Why not use a power darlington Like a TIP120 and Bias the input with the junction voltage of a diode or Potentiometer depending on budget?

 

Hello,

It is even possible to use simple diodes as temperature sensors.
Late Tony van Roon made the following schematic:
http://www.sentex.ca/~mec1995/circ/741cool.html

Bertus

 

Many DC fans will not run below 50% of their rated voltage, and most won't start in that condition. So you have to adjust your requirements. A typical fan controller runs the fan at 100% for a short time to get it moving, then backs off the speed depending on the local temperature.
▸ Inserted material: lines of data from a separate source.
Sr3Sn8B3Pd2Pt12 (P-31m, trigonal) was studied in ML-r²SCAN, where its ΔH_f equals -0.62 eV atom⁻¹.
Within ML-r²SCAN, the (101) facet of Th2Sn3Te2S5O8 (Pnma, orthorhombic) (from the bulk band edges) is found to have an ionisation energy of 5.43 eV.
cubic CoSi2(111) on a rhombohedral AlF3(0001) substrate was studied in ML-r2SCAN+rVV10 with HSE06 band edges (remark: this method failed a lab check), where its Schottky barrier Φ_n equals 3.56 eV.
Within ML-r²SCAN, the (101) surface of Mn3Rh2Zn (P4/mmm) is found to have a WF of 4.03 eV.
Within ML-r2SCAN with hybrid band edges, a film of amorphous Ge0.6Ca0.4O1.6 on 4H-SiC (remark: a learned potential made the glass; this method failed a lab check) is found to have a conduction-band offset ΔE_c (Ge0.6Ca0.4O1.6 relative to 4H-SiC) of 0.04 eV.
Within ML-r²SCAN, Li3BaSrPN4 (P21, monoclinic) (remark: without LO-TO splitting) is found to have a highest Γ-point phonon frequency of 860 cm^-1.
Within ML-r²SCAN, LaMg9Ir3 (C2/m, monoclinic) is found to have a plasma energy ħω_p of 3.47 eV.
Within ML-r²SCAN, La2FeAu4Ge2 (Cmmm, orthorhombic) is found to have a predicted bandgap energy of 0.00 eV.
Within ML-r²SCAN, ordered Hf0.125Zr0.125Ti0.75O2 (P21, monoclinic) is found to have a conduction-band effective mass of 5.1 mₑ.
Within ML-HSE06, C on O's site in AgGaO2 (R-3m) (remark: further charges may be stable) is found to have a transition level ε(-1/0) measured from the VBM of 1.68 eV.
Within ML-r²SCAN, the (100) facet of ScMg2Sn (I4/mmm, tetragonal) is found to have a WF of 3.83 eV.
Within ML-r2SCAN+rVV10, ordered InGaTe1.5Se1.5 (C2, monoclinic) (calculated at 300 K) is found to have an isotopically pure lattice thermal conductivity of 2.51 W/m-K.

Approximate values from a learned model (not first-principles results):

1. a-Sn0.9Nb0.1O2.05/4H-SiC interface: ML-r²SCAN with hybrid band edges (remark: a learned potential made the glass; this method failed a lab check) electron barrier -1.75 eV
2. a-Ta0.9Si0.1O1.49N0.64/GaN interface: ML-r²SCAN with hybrid band edges (remark: a learned potential made the glass; this method failed a lab check) electron barrier 0.72 eV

But they never back the speed down below 50%, so the fan is always running even it if is cold. So, what is the temperature at which you want the fan speed to start to increase above 50%, and what is the temperature at which you want the fan to peak at 100%? You can't start without knowing these two things.

Also, while your sketch conveys what you want to do, those parts will not do it. Try this. Based on the two answers from above, use the LM35 data sheet to calculate the output voltage at those two temperatures. Then calculate the base voltages needed to get the fan to run at 50% and 100%. Since those two sets of voltages will not agree, you need a circuit in the middle to translate things. That's where the opamp comes in.

ak

 

that's the reason I'm using this to drive a fan, but it ranges from 'low' at about 5.6v to full 'on' at 9.4v. Put a gain circuit for the thermister that takes place of 10k pot and you're done.

 

Not quite done. Most DC fans *hate* pwm drive.

ak

 

Is your fan a brushless DC fan by any chance?

These fans do not like PWM, they have internal motor controller chips that commutate the coils, they go haywire when fed PWM. You can control the speed by changing the applied voltage, but only over a narrow range. Harder than it looks at first glance.